We can also define this concept of “Flow” and ananya bhakthi using computer terminology. Studies by psychologists have revealed that the amount of information the mind can attend to at any time is only limited to 126 bits. Some bits of this are taken up for the involuntary coding and decoding of vital information essential for the running the autonomic system of the body. Where all the available balance bits are taken up by what one is engaged in, the condition of flow occurs. Same way ananya bhakthi is the state where all the available balance bits are taken up by the act of devotion to God.
Talking of such bhakthas Lord Krishna says in Gita (10-10)
तेषां सततयुक्तानां भजतां प्रीतिपूरर्वकमम्।
ददामि बुद्धियोगं तं येन मामुपयान्ति ते॥
tesam satatayukthanam bhajatham preetipurvakam।
dadami buddhiyogam tam yena mamupayanthi te॥
For those who are always committed to me, seeking me with love, I bless them with the yoga of knowledge through which they reach Me.
He reinforces this assurance more emphatically by clearly spelling out His act of Grace in the next verse (10-11)

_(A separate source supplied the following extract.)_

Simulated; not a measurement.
{"formula": "CaZnSi2O6", "space_group": "C2/c", "property": "electric field gradients and quadrupole couplings", "method": {"name": "r²SCAN", "program": "dft", "known_error": "In our tests on 74 crystals, 83 quadrupole couplings of various elements lay typically 10% from the measured ones, and within 25% four times in five, though small ones can be far off."}, "notes": ["The gradients are for atoms at rest. Vzz is the tensor's principal value of largest size. A coupling is the size of eQVzz/h, for the isotope's tabulated quadrupole moment Q (Stone, IAEA, INDC(NDS)-0833, 2021). A site's number counts its element's sites in the structure's order.", "The remaining notes are on the crystal's structure and ground state.", "The gap in r²SCAN is typically 20 to 30% too narrow, by our tests."], "structure": {"cell": {"a": 9.815, "b": 8.949, "c": 5.257, "beta": 105.94}, "sites": [["Ca", "4e", 0, 0.201, 0.25], ["Zn", "4e", 0, 0.5943, 0.25], ["Si", "8f", 0.2135, 0.0927, 0.7698], ["O", "8f", 0.1164, 0.4111, 0.1441], ["O", "8f", 0.1396, 0.2492, 0.6777], ["O", "8f", 0.1499, 0.0185, 0.0048]], "relaxed_in": "r²SCAN", "starting_structure": "a measured one from the Crystallography Open Database"}, "values": {"sites": {"Ca": {"Vzz_1e21_V_per_m2": 4.1, "asymmetry": 0.79, "isotope": "43Ca", "quadrupole_coupling_size_MHz": 4.05, "highest_NQR_line_MHz": 0.809}, "Zn": {"Vzz_1e21_V_per_m2": -1.31, "asymmetry": 0.78, "Vzz_axis": "at 77° to its shortest bond (to O)", "isotope": "67Zn", "quadrupole_coupling_size_MHz": 3.88, "highest_NQR_line_MHz": 1.06}, "Si": {"Vzz_1e21_V_per_m2": -4.47, "asymmetry": 0.51}, "O1": {"Vzz_1e21_V_per_m2": 4.9, "asymmetry": 0.47, "isotope": "17O", "quadrupole_coupling_size_MHz": 3.04, "highest_NQR_line_MHz": 0.876}, "O2": {"Vzz_1e21_V_per_m2": 5.83, "asymmetry": 0.09, "isotope": "17O", "quadrupole_coupling_size_MHz": 3.61, "highest_NQR_line_MHz": 1.08}, "O3": {"Vzz_1e21_V_per_m2": 7.86, "asymmetry": 0.23, "isotope": "17O", "quadrupole_coupling_size_MHz": 4.86, "highest_NQR_line_MHz": 1.44}}}, "ground_state": {"method": "r²SCAN", "program": "dft", "energy_above_hull_meV_per_atom": 10, "magnetic_order": "none"}, "run_times": {"this_property": ["r²SCAN single point with electric field gradients (20 atoms, 168 k-points): 6 s on 16 vCPUs (Intel Xeon)."]}}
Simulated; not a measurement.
{"material": "P4/mbm Mo₃B₂(201) on Pm-3m SrZrO₃(110)", "family": "metals on semiconductors and insulators", "design": {"substrate": "SrZrO3 Pm-3m", "film": "Mo3B2", "fit": 1}, "method": "One abrupt interface between two stoichiometric slabs in vacuum, at 0 K, with the film strained to the substrate. Indices are on the axes of each space group's standard setting. Each crystal was relaxed beforehand in r²SCAN+rVV10 in VASP. The learned potential PET-MAD ranked its faces and endings, and with D3 chose the arrangement, and but for magnetic metals and some other magnets set the film's thinning and inner displacements and each slab's far face, which DFT holds as they are. r²SCAN+rVV10 in our DFT code (PAW, 480 eV, dipole correction) relaxed up to 6 Å on each side of the interface, and the same atoms of each slab alone, for up to three pairs of endings. The values are those of the pair with the highest work of separation less the cost of its two cuts, which is the potential's less what the bare slabs gain in DFT. Band edges are those of the unstrained bulk crystals in HSE06, plus any spin–orbit shift from r²SCAN in VASP, lined up by the atoms' potentials in each slab's middle, and followed to the interface along any field there.", "check_against_measurements": {"summary": "The barriers were compared with published measurements on 249 pairs, whatever face was measured and with a pair's two barriers related by its measured gap, and were 0.45 eV off for electrons and 0.53 for holes (root mean square), with the largest misses on wide gaps. Their differences between two substrates under one metal beat predicting none, though for electrons only narrowly without the gaps of over 5 eV, but those between two metals on one substrate didn't: they were 0.44 eV off against 0.38, though 70% of those measured at 0.2 eV or more had the right sign. The works were compared with those of 62 pairs, mostly from liquid drops on ceramics or glass and then raised by 28% (the median by which the solid metals' calculated surface energies exceed their liquids' measured surface tensions), and were 0.76 J/m² too high on average, most of all on nitrides, SiC and diamond, and their differences were worse than predicting none (1.04 against 0.54 J/m²). The dipole is unchecked. Where two metals' barriers were calculated to differ by 0.65 eV or more, the measured difference was typically a third of that, so a ranking of metals is the calculation's, and may not hold in real contacts. The 25 electron barriers that were calculated at 0.6 eV or less, with 1.5 eV or more for holes, were 0.5 eV too low on average. About a fifth of the library was added after this comparison: most of its magnets, ordered alloys and semimetals, every crystal of over 24 atoms, and those with Pr, Nd or a noble gas. Eleven electron barriers with those metals, seven of them Cr's, were then 0.77 eV off, or 0.43 without Cr on BN, which was 2.2 eV too low. Three more were stopped unfinished.", "properties": {"electron barrier": {"bar": "missed, with an error in a change of substrate of 0.63 eV, against a bar of 0.40 and 1.31 for predicting no change", "least_change_taken_as_resolved": "0.65 eV"}, "hole barrier": {"bar": "missed, with an error in a change of substrate of 0.80 eV, against a bar of 0.40 and 1.71 for predicting no change", "least_change_taken_as_resolved": "0.8 eV"}}, "failed": {"a barrier's change between two metals on one substrate": "an error of 0.44 eV, against a bar of 0.40 and 0.38 for predicting no change", "work of separation": "an error in a change of 1.04 J/m², against a bar of 0.45 and 0.54 for predicting no change"}}, "known_limit": "Against measurements of liquid metals on crystals with a gap, this method's works of separation did worse than predicting no change. They are those of ideal, clean faces, and can be many times the measured ones, above all on diamond, SiC and nitrides.", "warnings": ["Nothing tests how far the two crystals would react in time, or whether this interface could be grown. Other faces, endings or oxygen contents can give very different values."], "caution": "Some of these results are doubtful; see the notes after them.", "substrate": {"formula": "SrZrO3", "space_group": "Pm-3m", "lattice_lengths_A": [4.14, 4.14, 4.14], "face": "(110)", "cells_in_the_ending": 1, "outer_planes_before_relaxing": "O, SrZrO at 1.5 Å, O₂ at 2.9 Å (the cut goes through a plane of O₂, and leaves it partly filled, with O)", "on_the_relaxed_bare_face": "each element's outermost atom lies at a depth of 0.0 Å for O, 0.9 Å for Sr and 0.9 Å for Zr", "hse06_gap_eV": 4.85, "r2scan_rvv10_gap_without_spin_orbit_coupling_eV": 3.9, "spin_orbit_coupling_included": true, "bare_ionisation_energy_eV": 7.04, "bare_electron_affinity_eV": 2.19}, "film": {"formula": "Mo3B2", "space_group": "P4/mbm", "lattice_lengths_A": [6.01, 6.01, 3.142], "face": "(201)", "cells_in_the_ending": 1, "outer_planes_before_relaxing": "Mo₂B₂, Mo₂ at 0.5 Å, Mo₂B₂ at 0.9 Å, Mo₂B₂ at 2.2 Å", "on_the_relaxed_bare_face": "each element's outermost atom lies at a depth of 0.0 Å for B and 0.3 Å for Mo", "note": "The lattice lengths are the unstrained crystal's, and the bare levels the strained film's.", "bare_work_function_eV": 4.85}, "fit": "1 cell of Mo₃B₂(201) on 2 of SrZrO₃(110), with [010] along [1-10], in 48.5 Å² and 130 atoms; the film is strained by −2.6% and −4.8% in the plane and +2.3% along its normal", "values": {"electron_barrier_eV": 0.91, "hole_barrier_eV": 3.93, "work_of_separation_J_per_m2": 2.17, "shortest_distance_across_A": 2.11, "interface_dipole_eV": 1.75}, "standard_errors": {}, "definitions": {"electron_barrier_eV": "The substrate's conduction edge less the Fermi level.", "hole_barrier_eV": "The Fermi level less the substrate's valence edge.", "work_of_separation_J_per_m2": "The energy to part the interface into two relaxed slabs, with the film still strained.", "shortest_distance_across_A": "The shortest distance between an atom of the substrate and one of the film.", "interface_dipole_eV": "How far joining raises the film's levels against the substrate's, from where a common vacuum level puts them."}, "search": ["the learned potential PET-MAD, with D3's dispersion, relaxed 32 placings, and has a work of separation of 2.19 J/m² for this one", "SrZrO₃ ends, before relaxing and in one cell of its face, in O, SrZrO at 1.5 Å, O₂ at 2.9 Å (the cut goes through a plane of O₂, and leaves it partly filled, with O)", "Mo₃B₂ ends, before relaxing and in one cell of its face, in Mo₂B₂, Mo₂ at 0.5 Å, Mo₂B₂ at 0.9 Å, Mo₂B₂ at 2.2 Å"], "other_endings": [], "bonding": "shortest distance across 2.11 Å (Mo–O, the film's atom first); contacts within 1.17 times their covalent radii and 0.7 Å of both atoms' shortest: Mo–O 12.4 per nm² at 2.11–2.25 Å, B–Sr 4.1 per nm² at 2.71–3.04 Å, B–Zr 2.1 per nm² at 3.03 Å, Mo–Zr 2.1 per nm² at 3.03 Å", "structure": {"cell_A": [[0.0, 5.855, 0.0], [-8.28, 0.0, 0.0], [0.0, 0.0, 46.08]], "symbols": "O Sr Zr O O O Sr Zr O O O Sr Zr O O O Sr Zr O O O Sr Zr O O O Sr Zr O O O Sr Zr O O O Sr Zr O O O Sr Zr O O O Sr Zr O O O Sr Zr O O O Sr Zr O O O Sr Zr O O O Sr Zr O O B B Mo Mo Mo Mo Mo Mo B B B B Mo Mo Mo Mo Mo Mo B B B B Mo Mo Mo Mo Mo Mo B B B B Mo Mo Mo Mo Mo Mo B B B B Mo Mo Mo Mo Mo Mo B B B B Mo Mo Mo Mo Mo Mo B B", "substrate_atoms": 70, "positions_from_the_learned_potential_A": [[-2.07, 4.83, 6.75], [-4.14, 0.12, 7.61], [-2.07, 3.13, 7.66], [-4.14, 2.68, 7.46], [-2.07, 1.16, 8.82], [-2.07, 4.01, 9.42], [-4.14, 3.08, 10.71], [-2.07, 0.03, 10.5], [-4.14, 5.76, 10.54], [-2.07, 4.39, 12.02], [-2.07, 1.46, 12.02], [-4.14, 0.0, 13.48], [-2.07, 2.93, 13.48], [-4.14, 2.93, 13.48], [-2.07, 1.46, 14.95], [-2.07, 4.39, 14.95], [-4.14, 2.93, 16.41], [-2.07, 0.0, 16.41], [-4.14, 0.0, 16.41], [-2.07, 4.39, 17.87], [-2.07, 1.46, 17.87], [-4.14, 0.0, 19.34], [-2.07, 2.93, 19.34], [-4.14, 2.93, 19.34], [-2.07, 1.46, 20.8], [-2.07, 4.39, 20.8], [-4.18, 3.0, 22.12], [-2.03, 5.83, 22.24], [-4.14, 5.76, 22.3], [-1.76, 4.29, 23.67], [-1.97, 1.31, 23.89], [-4.13, 0.04, 24.81], [-2.14, 2.9, 25.22], [-4.15, 3.0, 24.58], [-2.73, 4.59, 26.44], [-6.21, 4.83, 6.75], [-8.28, 0.12, 7.61], [-6.21, 3.13, 7.66], [-8.28, 2.68, 7.46], [-6.21, 1.16, 8.82], [-6.21, 4.01, 9.42], [-0.0, 3.08, 10.71], [-6.21, 0.03, 10.5], [-8.28, 5.76, 10.54], [-6.21, 4.39, 12.02], [-6.21, 1.46, 12.02], [0.0, 0.0, 13.48], [-6.21, 2.93, 13.48], [0.0, 2.93, 13.48], [-6.21, 1.46, 14.95], [-6.21, 4.39, 14.95], [0.0, 2.93, 16.41], [-6.21, 0.0, 16.41], [0.0, 0.0, 16.41], [-6.21, 4.39, 17.87], [-6.21, 1.46, 17.87], [0.0, 0.0, 19.34], [-6.21, 2.93, 19.34], [0.0, 2.93, 19.34], [-6.21, 1.46, 20.8], [-6.21, 4.39, 20.8], [-8.26, 2.9, 22.2], [-6.25, 5.85, 22.25], [-0.0, 0.15, 22.09], [-6.54, 4.27, 23.62], [-6.32, 1.37, 23.85], [-8.2, 5.76, 24.87], [-6.1, 2.97, 25.27], [-0.02, 2.97, 25.52], [-5.79, 4.85, 26.32], [-2.09, 2.91, 39.33], [-6.23, 4.48, 39.33], [-4.02, 4.04, 39.06], [-8.16, 3.36, 39.06], [-5.87, 2.25, 38.88], [-1.73, 5.15, 38.88], [-7.59, 0.26, 38.48], [-3.46, 1.28, 38.48], [-1.22, 1.57, 38.65], [-5.36, 5.83, 38.66], [-4.32, 2.87, 37.15], [-0.18, 4.53, 37.15], [-6.21, 4.13, 36.98], [-2.07, 3.27, 36.98], [-8.01, 2.24, 36.71], [-3.87, 5.16, 36.71], [-1.51, 0.33, 36.35], [-5.65, 1.22, 36.34], [-3.42, 1.58, 36.2], [-7.56, 5.82, 36.2], [-6.49, 2.88, 34.96], [-2.35, 4.52, 34.96], [-0.12, 4.15, 34.81], [-4.26, 3.25, 34.8], [-1.9, 2.23, 34.46], [-6.04, 5.16, 34.46], [-3.68, 0.32, 34.12], [-7.82, 1.22, 34.12], [-5.6, 1.58, 33.97], [-1.46, 5.82, 33.97], [-0.37, 2.89, 32.75], [-4.51, 4.51, 32.75], [-2.29, 4.15, 32.6], [-6.43, 3.25, 32.6], [-4.08, 2.23, 32.25], [-8.21, 5.16, 32.27], [-5.85, 0.33, 31.92], [-1.72, 1.22, 31.91], [-7.77, 1.6, 31.77], [-3.63, 5.81, 31.76], [-2.54, 2.89, 30.53], [-6.69, 4.51, 30.55], [-4.46, 4.15, 30.37], [-0.32, 3.26, 30.34], [-6.25, 2.24, 30.01], [-2.1, 5.17, 30.05], [-8.04, 0.35, 29.77], [-3.87, 1.21, 29.68], [-1.63, 1.61, 29.56], [-5.79, 5.81, 29.58], [-4.75, 2.83, 28.2], [-0.56, 4.51, 28.29], [-6.62, 4.2, 28.25], [-2.48, 3.22, 28.21], [-0.11, 2.28, 27.56], [-4.24, 5.11, 27.84], [-1.95, 0.41, 27.65], [-6.08, 1.07, 27.61], [-3.89, 1.58, 27.32], [-8.07, 0.01, 27.57]], "relaxed_positions_A": [[-2.07, 4.83, 6.75], [-4.14, 0.12, 7.61], [-2.07, 3.13, 7.66], [-4.14, 2.68, 7.46], [-2.07, 1.16, 8.82], [-2.07, 4.01, 9.42], [-4.14, 3.08, 10.71], [-2.07, 0.03, 10.5], [-4.14, 5.76, 10.54], [-2.07, 4.39, 12.02], [-2.07, 1.46, 12.02], [-4.14, 0.0, 13.48], [-2.07, 2.93, 13.48], [-4.14, 2.93, 13.48], [-2.07, 1.46, 14.95], [-2.07, 4.39, 14.95], [-4.14, 2.93, 16.41], [-2.07, 0.0, 16.41], [-4.14, 0.0, 16.41], [-2.07, 4.39, 17.87], [-2.07, 1.46, 17.87], [-4.14, 0.0, 19.34], [-2.07, 2.93, 19.34], [-4.14, 2.93, 19.34], [-2.07, 1.46, 20.8], [-2.07, 4.39, 20.8], [-4.17, 2.98, 22.14], [-2.03, 5.83, 22.26], [-4.14, 5.82, 22.31], [-1.81, 4.27, 23.66], [-1.89, 1.32, 23.89], [-4.15, 0.1, 24.83], [-2.17, 2.91, 25.24], [-4.14, 2.84, 24.59], [-2.71, 4.66, 26.46], [-6.21, 4.83, 6.75], [-8.28, 0.12, 7.61], [-6.21, 3.13, 7.66], [-8.28, 2.68, 7.46], [-6.21, 1.16, 8.82], [-6.21, 4.01, 9.42], [-0.0, 3.08, 10.71], [-6.21, 0.03, 10.5], [-8.28, 5.76, 10.54], [-6.21, 4.39, 12.02], [-6.21, 1.46, 12.02], [0.0, 0.0, 13.48], [-6.21, 2.93, 13.48], [0.0, 2.93, 13.48], [-6.21, 1.46, 14.95], [-6.21, 4.39, 14.95], [0.0, 2.93, 16.41], [-6.21, 0.0, 16.41], [0.0, 0.0, 16.41], [-6.21, 4.39, 17.87], [-6.21, 1.46, 17.87], [0.0, 0.0, 19.34], [-6.21, 2.93, 19.34], [0.0, 2.93, 19.34], [-6.21, 1.46, 20.8], [-6.21, 4.39, 20.8], [-8.29, 2.86, 22.28], [-6.25, 5.84, 22.26], [-0.0, 0.1, 22.06], [-6.5, 4.21, 23.58], [-6.37, 1.29, 23.89], [-8.21, 5.67, 24.92], [-6.11, 2.96, 25.26], [-0.03, 3.05, 25.49], [-5.71, 4.71, 26.27], [-2.1, 3.04, 39.41], [-6.24, 4.61, 39.41], [-4.03, 4.17, 39.15], [-8.17, 3.48, 39.15], [-5.87, 2.38, 38.97], [-1.73, 5.27, 38.97], [-7.6, 0.39, 38.57], [-3.46, 1.41, 38.57], [-1.22, 1.7, 38.74], [-5.36, 5.95, 38.75], [-4.32, 3.0, 37.23], [-0.18, 4.65, 37.24], [-6.21, 4.25, 37.06], [-2.07, 3.4, 37.06], [-8.01, 2.36, 36.8], [-3.87, 5.29, 36.8], [-1.51, 0.45, 36.43], [-5.65, 1.34, 36.43], [-3.43, 1.7, 36.29], [-7.56, 5.94, 36.29], [-6.49, 3.01, 35.05], [-2.35, 4.64, 35.05], [-0.12, 4.28, 34.89], [-4.26, 3.37, 34.89], [-1.9, 2.36, 34.55], [-6.04, 5.29, 34.55], [-3.68, 0.45, 34.21], [-7.82, 1.35, 34.21], [-5.6, 1.71, 34.06], [-1.46, 5.94, 34.06], [-0.38, 3.02, 32.84], [-4.51, 4.63, 32.84], [-2.29, 4.28, 32.68], [-6.43, 3.38, 32.68], [-4.07, 2.36, 32.34], [-8.22, 5.29, 32.34], [-5.85, 0.46, 31.99], [-1.72, 1.34, 32.0], [-7.76, 1.72, 31.85], [-3.62, 5.93, 31.85], [-2.54, 3.0, 30.61], [-6.69, 4.64, 30.61], [-4.46, 4.27, 30.42], [-0.3, 3.37, 30.38], [-6.23, 2.37, 30.11], [-2.08, 5.28, 30.13], [-8.04, 0.48, 29.82], [-3.86, 1.33, 29.77], [-1.63, 1.74, 29.63], [-5.77, 5.93, 29.68], [-4.72, 2.97, 28.32], [-0.55, 4.64, 28.3], [-6.6, 4.33, 28.27], [-2.47, 3.37, 28.25], [-0.09, 2.38, 27.49], [-4.25, 5.22, 27.85], [-1.95, 0.53, 27.69], [-6.09, 1.28, 27.78], [-3.91, 1.7, 27.41], [-8.03, 0.14, 27.6]], "largest_force_eV_per_A": 0.05}, "notes_on_the_results": {"warnings": ["SrZrO₃'s bare levels, and so the dipole, are those of its partly filled plane, and may be far from a real surface's. So may the line-up, where the crystals hardly bond."]}, "run_times": ["structure search with the learned potential PET-MAD and D3 (130 atoms): 341 s on 16 vCPUs (AMD EPYC).", "r²SCAN+rVV10 potentials and edges of a bulk crystal in our DFT code (5 atoms): 4 s on 16 vCPUs (AMD EPYC).", "HSE06 band edges of a bulk crystal in our DFT code (5 atoms): 7 s on 16 vCPUs (AMD EPYC).", "r²SCAN+rVV10 relaxation of a slab in our DFT code, 3 runs (60 to 130 atoms): 119 to 981 s each on 16 vCPUs (AMD EPYC, Intel Xeon).", "r²SCAN+rVV10 single point of a slab in our DFT code, 3 runs (60 to 130 atoms): 69 to 715 s each on 16 vCPUs (Intel Xeon)."]}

तेषामेवानुकम्पार्थम् अहमज्ञानजं तमः।
tesamevanukampartham ahamajnanajam tamah ।
nasayamyatmabhavastho jnanadeepena bhasvatha॥
For them alone I shower my Grace, destroying the darkness born of ignorance through shining the light of knowledge, dwelling in their heart
Any bhaktha when he acquires this “Flow” in his bhakthi and stays with it can reach the spiritual goal of God Realization, irrespective of his past as Lord Krishna assures in Gita 9-30, where he says that even a worst sinner when he turns a new leaf and worships Him with this “Flow” (indicated by the term अनन्यभाक्,ananyabhak), he must be considered as a noble person only.